Certainly, all the classes we took in school helped us grow as thinking individuals. Though we may not have liked all of our classes, they each caused our levels of understanding and intelligence to increase.
There is another side to education, however. That is the education we seek out and gain once we have entered the spiritual path. Here, however, being taught and learning becomes a very different field of reality.
In religion and spirituality, you are no longer being taught elements that are designed to make your life more functional. You have stepped beyond reading, writing, and arithmetic. At this level you have entered the realm of supposition and dogma. At this level, someone who claims to hold knowledge of the more abstract realms of reality is the one teaching you.
But, do they truly hold this knowledge? Does anyone?
When you are being schooled in generalized scholastics, the answer to two plus two becomes self-evident. But, in the realms of spirituality there is no such thing as fact; there is simply belief. And, many people confuse belief as fact.
When you go to a spiritual teacher you are expecting to be guided down a road that will lead you to self-realization and/or communion with god. This is what you are generally promised by the teacher. Do this, do that, and you will end up here.
But, there is a very big problem with this; people are only people. Though they may truly believe what they are teaching, that does not mean that they truly possess the inner-knowledge of what they propagate. This is where the big problem with spiritual teachers begins.
I cannot tell you how many supposed gurus I have met over the years who have been telling everyone how to live. But, they were a complete mess when no one was looking. Though they may have even believed what they were saying, they never learned how to truly embrace the essence of what they were teaching. Yet, they gathered disciples, in some cases they even took their money. Then, they feed them a batch of pre-packaged nonsense that they read in some book or heard from some other teacher. I call this, “Borrowed knowledge.”
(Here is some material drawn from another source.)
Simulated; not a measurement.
{"formula": "AgZn2AlSe4", "space_group": "I-42m", "property": "electronic permittivity and Born charges", "method": {"name": "HSE06 perturbation theory, with the ions held, on the structure from r²SCAN", "program": "dft", "known_error": "In our tests of HSE06 on 19 crystals without moments, the electronic permittivity was typically 2% from the measured one, and at worst 35% too low."}, "notes": ["The indices and the reflectance, at normal incidence, hold well below the gap and above the vibrations, and the polarisability is by Clausius and Mossotti's relation. A single permittivity is a mean over directions, and the single index and the reflectance follow from the mean electronic permittivity. The principal indices are listed lowest first, and the birefringence is their spread.", "Tensors have x along a and y in the plane of a and b, and a Born tensor is that of the atom at its site's listed position, with a row for each direction of the field.", "The structure's stability wasn't tested in HSE06.", "The remaining notes are on the crystal's structure and ground state.", "r²SCAN puts Cu's and Ag's filled d levels too high, so such a compound's gap is typically 0.6 to 1.1 eV too narrow, and can close."], "values": {"electronic_permittivity": 5.98, "refractive_index": 2.45, "principal_refractive_indices": [2.434, 2.453, 2.453], "birefringence": 0.019, "reflectance_below_the_gap": 0.176, "electronic_polarisability_Å3_per_formula_unit": 28.2, "electronic_permittivity_tensor": [[6.02, 0, 0], [0, 6.02, 0], [0, 0, 5.92]], "born_charges_e": [{"site": "Ag", "mean": 1.04, "tensor": [[1.1, 0, 0], [0, 1.1, 0], [0, 0, 0.93]]}, {"site": "Zn", "mean": 2.15, "tensor": [[2.23, 0.06, 0], [-0.06, 2.23, 0], [0, 0, 2.01]]}, {"site": "Al", "mean": 2.5, "tensor": [[2.34, 0, 0], [0, 2.34, 0], [0, 0, 2.81]]}, {"site": "Se", "mean": -1.96, "tensor": [[-1.97, 0.12, 0.35], [0.12, -1.97, 0.35], [0.31, 0.31, -1.94]]}]}, "structure": {"cell": {"a": 5.814, "c": 11.204}, "sites": [["Ag", "2a", 0, 0, 0], ["Zn", "4d", 0, 0.5, 0.25], ["Al", "2b", 0, 0, 0.5], ["Se", "8i", 0.2328, 0.2328, 0.3714]], "relaxed_in": "r²SCAN", "starting_structure": "a calculated one, made by putting other elements into a structure from the Materials Project or the Crystallography Open Database and relaxing it with the learned potential PET-OMat"}, "ground_state": {"method": "r²SCAN", "program": "dft", "energy_above_hull_meV_per_atom": 10, "magnetic_order": "none"}, "run_times": {"this_property": ["HSE06 single point (8 atoms, 3×3×3 k-mesh): 16 s on 16 vCPUs (AMD EPYC).", "HSE06 DFPT permittivity and Born charges with their ground state (8 atoms, 3×3×3 k-mesh, 4×4×4 k-mesh for the field's response in a reduced basis, 2×2×2 k-mesh for the exact exchange in that response): 3.3 min on 32 vCPUs (AMD EPYC).", "Together these used 1.8 vCPU-hours."]}}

["H", 0.3333, 0.0, 0.268], ["H", 0.1667, 0.1667, 0.268], ["H", 0.3333, 0.5, 0.268], ["H", 0.5, 0.8333, 0.268], ["H", 0.5, 0.3333, 0.268], ["H", 0.6667, 0.6667, 0.268], ["H", 0.8333, 0.0, 0.268], ["H", 0.6667, 0.1667, 0.268], ["H", 0.8333, 0.5, 0.268], ["H", 0.0, 0.8333, 0.268], ["H", 0.0, 0.3333, 0.268], ["Y", 0.1049, 0.6662, 0.6928], ["Hf", 0.5778, 0.4262, 0.8724], ["N", 0.4477, 0.2741, 0.8391], ["N", 0.878, 0.4112, 0.9048], ["O", 0.446, 0.6008, 0.7801], ["O", 0.6534, 0.8441, 0.6632], ["Hf", 0.3016, 0.6398, 0.7525], ["N", 0.9457, 0.2604, 0.8424], ["O", 0.2014, 0.1817, 0.9057], ["N", 0.8486, 0.1583, 0.9601], ["Hf", 0.9505, 0.5834, 0.8738], ["O", 0.8362, 0.6786, 0.6602], ["N", 0.511, 0.5058, 0.6641], ["Hf", 0.2546, 0.1058, 0.8188], ["O", 0.1568, 0.4179, 0.9004], ["O", 0.4482, 0.5252, 0.9], ["O", 0.9985, 0.48, 0.6608], ["N", 0.3044, 0.8078, 0.7231], ["O", 0.2841, 0.7763, 0.7841], ["Hf", 0.7817, 0.5915, 0.8106], ["Hf", 0.4873, 0.1478, 0.6858], ["O", 0.9596, 0.5896, 0.7948], ["Hf", 0.7838, 0.228, 0.8763], ["Hf", 0.6973, 0.1379, 0.7523], ["Hf", 0.0808, 0.2863, 0.7459], ["O", 0.1048, 0.0952, 0.8432], ["O", 0.3289, 0.104, 0.7217], ["Hf", 0.4752, 0.2965, 0.7529], ["O", 0.2758, 0.416, 0.8431], ["N", 0.168, 0.8469, 0.9614], ["O", 0.6351, 0.2575, 0.722], ["O", 0.936, 0.736, 0.8442], ["O", 0.0094, 0.0195, 0.6625], ["Hf", 0.9967, 0.4223, 0.811], ["O", 0.5834, 0.4869, 0.7262], ["N", 0.5482, 0.3415, 0.9151], ["O", 0.4323, 0.7522, 0.848], ["O", 0.3412, 0.6724, 0.9635], ["Hf", 0.9941, 0.333, 0.9344], ["O", 0.9532, 0.9163, 0.9034], ["O", 0.7692, 0.6007, 0.8941], ["O", 0.7855, 0.815, 0.7265], ["N", 0.3297, 0.1625, 0.9584], ["O", 0.1661, 0.4989, 0.7195], ["Hf", 0.4754, 0.8377, 0.6927], ["Hf", 0.7963, 0.0723, 0.8164], ["O", 0.1412, 0.4547, 0.7782], ["Hf", 0.3498, 0.3347, 0.9323], ["O", 0.2775, 0.9453, 0.839], ["Hf", 0.77, 0.483, 0.9343], ["Hf", 0.1785, 0.6942, 0.9389], ["O", 0.8012, 0.9209, 0.8401], ["O", 0.3534, 0.7271, 0.9072], ["O", 0.8143, 0.6463, 0.9624], ["Y", 0.4437, 0.9374, 0.87], ["Hf", 0.5012, 0.1364, 0.9341], ["O", 0.6679, 0.3158, 0.9641], ["Hf", 0.4997, 0.6883, 0.9311], ["Hf", 0.29, 0.583, 0.8681], ["N", 0.4917, 0.1254, 0.7747], ["Hf", 0.6097, 0.2465, 0.8162], ["N", 0.4869, 0.9914, 0.6622], ["Hf", 0.3086, 0.9499, 0.7564], ["Hf", 0.0881, 0.2312, 0.872], ["O", 0.3301, 0.0015, 0.9077], ["Hf", 0.8039, 0.7986, 0.8726], ["Hf", 0.8419, 0.3357, 0.6917], ["O", 0.7055, 0.9803, 0.7757], ["O", 0.6132, 0.092, 0.9027], ["O", 0.3246, 0.6559, 0.6631], ["N", 0.6051, 0.4355, 0.7866], ["N", 0.6669, 0.3344, 0.6642], ["O", 0.9893, 0.1555, 0.7828], ["O", 0.9956, 0.9923, 0.9609], ["N", 0.7574, 0.417, 0.8462], ["N", 0.3421, 0.1682, 0.6612], ["Hf", 0.1893, 0.1518, 0.6895], ["O", 0.1582, 0.83, 0.6609], ["O", 0.8766, 0.5285, 0.7078], ["Y", 0.9435, 0.9435, 0.7659], ["O", 0.177, 0.3412, 0.9606], ["O", 0.6719, 0.8234, 0.9042], ["N", 0.1126, 0.591, 0.845], ["O", 0.3139, 0.2736, 0.7834], ["Y", 0.8296, 0.0017, 0.6954], ["Hf", 0.3506, 0.4996, 0.6904], ["N", 0.4649, 0.668, 0.7211], ["N", 0.0033, 0.5109, 0.9592], ["O", 0.8338, 0.1753, 0.6621], ["O", 0.6172, 0.5913, 0.8407], ["O", 0.0787, 0.7336, 0.9046], ["N", 0.9085, 0.1561, 0.9008], ["O", 0.1816, 0.3228, 0.6632], ["O", 0.7979, 0.2744, 0.7902], ["O", 0.5017, 0.999, 0.9644], ["O", 0.6611, 0.8326, 0.9625], ["Hf", 0.142, 0.7694, 0.8149], ["O", 0.4885, 0.5176, 0.9614], ["Hf", 0.4332, 0.4544, 0.8116], ["Hf", 0.6945, 0.5239, 0.6861], ["Hf", 0.1477, 0.9756, 0.9275], ["N", 0.1439, 0.934, 0.7839], ["N", 0.889, 0.2335, 0.7263], ["O", 0.037, 0.0829, 0.7245], ["O", 0.6283, 0.9943, 0.7166], ["Hf", 0.6213, 0.6628, 0.7501], ["Hf", 0.8336, 0.9902, 0.9332], ["N", 0.6372, 0.0967, 0.8396], ["O", 0.2797, 0.3273, 0.7201], ["O", 0.7761, 0.7395, 0.7845]]}, "definitions": "The barrier for holes is the channel's valence edge less the insulator's, and that for electrons is the insulator's conduction edge less the channel's. By our own rule, the glass's valence edge passes over one filled level for every 20 anions, which in oxides usually puts it 0.2 to 0.7 eV under the highest, and with nitrogen can put it further. Its conduction edge passes over up to as many empty levels that are spread over fewer than ten atoms.", "run_times": ["r²SCAN and HSE06 on the channel's crystal (8 atoms): 8 s on 16 vCPUs (Intel Xeon).", "melt, quench and vibrations of the glass with PET-MAD, 6 runs (105 atoms): 1,625 to 1,738 s each on 4 vCPUs (AMD EPYC).", "r²SCAN relaxation of the glass in the DFT code, 6 runs (105 atoms): 248 to 1,075 s each on 16 vCPUs (AMD EPYC, Intel Xeon).", "levels of the glass in the DFT code, once with HSE06 and twice with dielectric-dependent PBE0, 6 runs (105 atoms): 567 to 941 s each on 16 vCPUs (AMD EPYC).", "melt and quench of the insulator on the channel with PET-MAD, 10 runs (278 atoms): 1,010 to 2,193 s each on 16 vCPUs (AMD EPYC, Intel Xeon).", "r²SCAN relaxation of the stack in the DFT code, 10 runs (374 atoms): 303 to 658 s each on 16 vCPUs (AMD EPYC, Intel Xeon)."]}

This is particularly the case with what may be termed, “New Age Gurus.” As the majority of them have never spend long years in the monastery or as a sadhu truly mastering the essence of whatever school of thought they would later teach, they do not possess a deeper understanding of Absolute Truth. Though, they will of course deny this fact. Instead, these teachers personally decide that they know enough to teach; decide that they have the gift of teaching. From this, they move forwards telling people how they should live their lives.
The reason this is so wrong is that if, for example, you teach someone how to read, all of his or her life becomes better and more fulfilled. But, if someone is telling another person how to encounter interpersonal relationships, how they should behave in a particular life-circumstance, or even how they should live their life on a day-to-day basis, all they are basing this advice upon in their own personal perspective of this place we call, “Life.” Thus, by its very nature this advice is flawed by the guru's own personality.
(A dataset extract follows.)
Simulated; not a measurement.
{"formula": "Ni2Pt3Cu3", "space_group": "Immm", "property": "magnetic moments under pressure", "method": {"name": "r²SCAN, from cells of slightly less and more volume with the shape and atoms relaxed, at 0 K", "program": "dft", "known_error": "In our tests of r²SCAN on three strongly magnetic metals, the net moment's fall with pressure was within 12% of the measured one in two of them, but three times too small in YFe₂, and in 29 crystals whose d ln m/d ln V was 1 or more, another meta-GGA found no magnetic order in half, and typically differed by a factor of two in the rest."}, "notes": ["The values leave out spin–orbit coupling.", "The remaining notes are on the crystal's structure and ground state.", "r²SCAN can give a metal moments that are too large, or that the real one lacks, and can choose the wrong order."], "structure": {"cell": {"a": 3.633, "b": 3.78, "c": 14.933}, "sites": [["Ni", "4i", 0, 0, 0.2499], ["Pt", "2a", 0, 0, 0], ["Pt", "4j", 0.5, 0, 0.3679], ["Cu", "2c", 0.5, 0.5, 0], ["Cu", "4j", 0.5, 0, 0.1304]], "relaxed_in": "r²SCAN", "starting_structure": "a calculated one from the Alexandria database"}, "values": {"log_moment_slope_with_log_volume": 1.26, "hydrostatic_bulk_modulus_GPa": 209}, "ground_state": {"method": "r²SCAN", "program": "dft", "energy_above_hull_meV_per_atom": 42, "magnetic_order": "antiferromagnetic"}, "notes_on_the_results": {"notes": ["With 2% less and more volume (steps of 0.02 in ln V), and the shape and atoms relaxed, in the same magnetic order, the pressure changes by +4.41 and −3.97 GPa, which is a bulk modulus of 209 GPa. Each 1% of volume changes a by 0.43%, b by 0.27% and c by 0.31%.", "The integral of the spin density's size, which is 0.31 μB per atom, changes by −2.60% when squeezed and by +2.43% when stretched, so d ln m/d ln V is 1.26."]}, "run_times": {"this_property": ["r²SCAN relaxation in a fixed cell, 8 runs (16 atoms, 462 k-points, spin-polarised): from 52 s (1 step) to 2.1 min (3 steps) on 16 vCPUs (Intel Xeon), summing to 13 min."]}}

This is why so many people have become so upset at their one-time guru. Because, all they were given was advice based upon how a specific individual expected another person to behave. The information that they were provided with was not based on a truly enlightened perspective.
As a young adolescent on the spiritual path I grew up at a time and in a place where there was a lot of opportunity to met and interact with a lot of spiritual teachers. The majority of the teachers I encountered and interacted with were from various realms of Asia. Certainly, most prominently, I was very close with Swami Satchidananda. I can tell you, that not one time did he or any of these other teachers ever tell me how to live my life. They never gave me their opinion about what I should do next. If I asked them a question, they would turn it around on me, and inquiring what I truly desired. From this, as I was never told what to do, I was simply allowed to chart my own personal path. This is true spiritual teaching. These are the true spiritual teachers.
A true guru does not tell you what to do or how to do it, even if you ask. A true guru does not tell you what he or she thinks you should do. A true guru allows you to be you.
Stop wasting your time listening to people who are not themselves complete. All you are doing is feeding their ego and maybe even their wallet. At the end of the day, though they may be momentarily telling you what you want to hear, you will be left misguided because you did not come to true-knowledge on your own.